Set down exactly the lines of the records from the top to the line containing "Within r²SCAN, cubic VCo2Si"; include both.

::::

Calculated properties

Within r2SCAN+rVV10, TlNiF6 in R-3 is found to have a highest magnetic moment on any atom of 2.18 Bohr magnetons, a magnetisation μ_0M of 0.00 T and an energy of the lowest non-ferromagnetic order relative to the ferromagnetic state of -6 meV per magnetic atom.

Within r²SCAN, cubic VCo2Si in Fm-3m is found to have a highest magnetic moment on any atom of 1.20 Bohr magnetons, a magnetisation μ_0M of 0.78 T, a Fermi-level spin polarization magnitude of 100 % and an energy of the lowest non-ferromagnetic order relative to the ferromagnetic state of 99 meV per magnetic atom.

Within r²SCAN, Gd4N2S3 in C2/m is found to have a highest magnetic moment on any atom of 6.84 Bohr magnetons, a magnetisation μ_0M of 0.00 T and an energy of the lowest non-ferromagnetic order relative to the ferromagnetic state of -4 meV per magnetic atom.

Within r²SCAN, tetragonal Ni2Li2N in P4/mmm (remark: the magnetic order is undecided) is found to have a highest magnetic moment on any atom of 0.47 Bohr magnetons, a magnetisation μ_0M of 0.00 T, a Fermi-level spin polarization magnitude of 0.00 % and an energy of the lowest non-ferromagnetic order relative to the ferromagnetic state of -2 meV per magnetic atom.

tetragonal GaBe2Ru2 in I4/mmm was studied in r²SCAN (remark: the magnetic order is undecided), where its highest magnetic moment on any atom equals 0.26 Bohr magnetons, its magnetisation μ_0M equals 0.00 T, its Fermi-level spin polarization magnitude equals 0.00 % and its energy of the lowest non-ferromagnetic order relative to the ferromagnetic state equals -2 meV per magnetic atom.

Within r²SCAN, cubic Ga8InFe3Sc3 in Pm-3m (remark: the magnetic order is undecided) is found to have a highest magnetic moment on any atom of 2.35 Bohr magnetons, a magnetisation μ_0M of 0.00 T, a Fermi-level spin polarization magnitude of 0.00 % and an energy of the lowest non-ferromagnetic order relative to the ferromagnetic state of -177 meV per magnetic atom.

tetragonal NpRb2O4 in I4/mmm was studied in r2SCAN+U, where its highest magnetic moment on any atom equals 0.96 Bohr magnetons, its magnetisation μ_0M equals 0.00 T and its energy of the lowest non-ferromagnetic order relative to the ferromagnetic state equals -14 meV per magnetic atom.

Within r²SCAN, Th4C2O in C2/m (remark: the magnetic order is undecided) is found to have a highest magnetic moment on any atom of 0.08 Bohr magnetons, a magnetisation μ_0M of 0.00 T and a Fermi-level spin polarization magnitude of 0.00 %.

Within r2SCAN+U, orthorhombic AlFeF5 in Immm is found to have a highest magnetic moment on any atom of 3.42 Bohr magnetons, a magnetisation μ_0M of 0.00 T and an energy of the lowest non-ferromagnetic order relative to the ferromagnetic state of -1 meV per magnetic atom.

monoclinic AlPb7Li8K8F48 in C2 was studied in PBE0 (remark: the magnetic order is undecided), where its highest magnetic moment on any atom equals 0.48 Bohr magnetons and its magnetisation μ_0M equals 0.01 T.

orthorhombic Al9Co4Zr11 in Cmmm was studied in r²SCAN, where its highest magnetic moment on any atom equals 0.97 Bohr magnetons, its magnetisation μ_0M equals 0.00 T, its Fermi-level spin polarization magnitude equals 0.00 % and its energy of the lowest non-ferromagnetic order relative to the ferromagnetic state equals -29 meV per magnetic atom.

tetragonal Be8WGe7As16 in I-4 was studied in r²SCAN (remark: the magnetic order is undecided), where its highest magnetic moment on any atom equals 1.08 Bohr magnetons, its magnetisation μ_0M equals 0.04 T and its energy of the lowest non-ferromagnetic order relative to the ferromagnetic state equals -6 meV per magnetic atom.

Within r²SCAN, Fe2Ni3 in C2/m is found to have a highest magnetic moment on any atom of 3.03 Bohr magnetons, a magnetisation μ_0M of 1.67 T, a Fermi-level spin polarization magnitude of 59 % and an energy of the lowest non-ferromagnetic order relative to the ferromagnetic state of 88 meV per magnetic atom. Measurements on Fe0.4Ni0.6 (alloy, Fm-3m) find a saturation moment per atom of 1.5 μB (magnetisation).

Within r²SCAN, η-Fe3Nb3N is found to have a highest magnetic moment on any atom of 2.74 Bohr magnetons, a magnetisation μ_0M of 0.87 T, a Fermi-level spin polarization magnitude of 89 % and an energy of the lowest non-ferromagnetic order relative to the ferromagnetic state of 87 meV per magnetic atom.

orthorhombic Cu3SiS4 in Pmn21 was studied in HSE06, where its highest magnetic moment on any atom equals 0.19 Bohr magnetons and its magnetisation μ_0M equals 0.08 T.

Within r²SCAN, triclinic AuBe7Zn8S16 in P1 (remark: the magnetic order is undecided) is found to have a highest magnetic moment on any atom of 0.25 Bohr magnetons, a magnetisation μ_0M of 0.02 T and an energy of the lowest non-ferromagnetic order relative to the ferromagnetic state of -1 meV per magnetic atom.

RbGdW2O8 in C2/c was studied in r2SCAN+U+rVV10 (remark: the magnetic order is undecided), where its highest magnetic moment on any atom equals 6.87 Bohr magnetons, its magnetisation μ_0M equals 0.00 T and its energy of the lowest non-ferromagnetic order relative to the ferromagnetic state equals 0.0 meV per magnetic atom.

CrSn3Ge8Te12 in Cm was studied in r2SCAN+rVV10, where its highest magnetic moment on any atom equals 3.80 Bohr magnetons, its magnetisation μ_0M equals 0.07 T, its Fermi-level spin polarization magnitude equals 81 % and its energy of the lowest non-ferromagnetic order relative to the ferromagnetic state equals 10 meV per magnetic atom.

trigonal Ta2Ni4O9 in P-3c1 was studied in r2SCAN+U, where its highest magnetic moment on any atom equals 1.70 Bohr magnetons, its magnetisation μ_0M equals 0.00 T and its energy of the lowest non-ferromagnetic order relative to the ferromagnetic state equals -7 meV per magnetic atom.

orthorhombic IrMnSi in Pnma was studied in r²SCAN, where its highest magnetic moment on any atom equals 3.86 Bohr magnetons, its magnetisation μ_0M equals 0.00 T, its Fermi-level spin polarization magnitude equals 0.00 % and its energy of the lowest non-ferromagnetic order relative to the ferromagnetic state equals -24 meV per magnetic atom. As measured, it has an ordered moment of 3.8 μB (for Mn, non-collinear cycloidal magnetic structure, neutron scattering).

Within r2SCAN+U, triclinic Nb8RhCo7La8Ca8O48 in P1 is found to have a highest magnetic moment on any atom of 2.62 Bohr magnetons, a magnetisation μ_0M of 0.02 T and an energy of the lowest non-ferromagnetic order relative to the ferromagnetic state of -6 meV per magnetic atom.

Within r2SCAN+U, monoclinic TaMnO4 in P2/c is found to have a highest magnetic moment on any atom of 3.36 Bohr magnetons, a magnetisation μ_0M of 0.71 T and an energy of the lowest non-ferromagnetic order relative to the ferromagnetic state of 1 meV per magnetic atom.

Within r2SCAN+U, monoclinic BiCoO5P in P21/c is found to have a highest magnetic moment on any atom of 2.61 Bohr magnetons, a magnetisation μ_0M of 0.00 T and an energy of the lowest non-ferromagnetic order relative to the ferromagnetic state of -3 meV per magnetic atom.

Within r2SCAN+U+rVV10, triclinic ferrous titanate (FeTiO3) in P-1 is found to have a highest magnetic moment on any atom of 3.41 Bohr magnetons, a magnetisation μ_0M of 0.00 T and an energy of the lowest non-ferromagnetic order relative to the ferromagnetic state of -3 meV per magnetic atom. Experimentally, FeTiO3 (ilmenite, R-3) has an ordered moment of 4 μB (for Fe).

::::

WRITTEN ANSWER:
Calculated properties

Within r2SCAN+rVV10, TlNiF6 in R-3 is found to have a highest magnetic moment on any atom of 2.18 Bohr magnetons, a magnetisation μ_0M of 0.00 T and an energy of the lowest non-ferromagnetic order relative to the ferromagnetic state of -6 meV per magnetic atom.

Within r²SCAN, cubic VCo2Si in Fm-3m is found to have a highest magnetic moment on any atom of 1.20 Bohr magnetons, a magnetisation μ_0M of 0.78 T, a Fermi-level spin polarization magnitude of 100 % and an energy of the lowest non-ferromagnetic order relative to the ferromagnetic state of 99 meV per magnetic atom.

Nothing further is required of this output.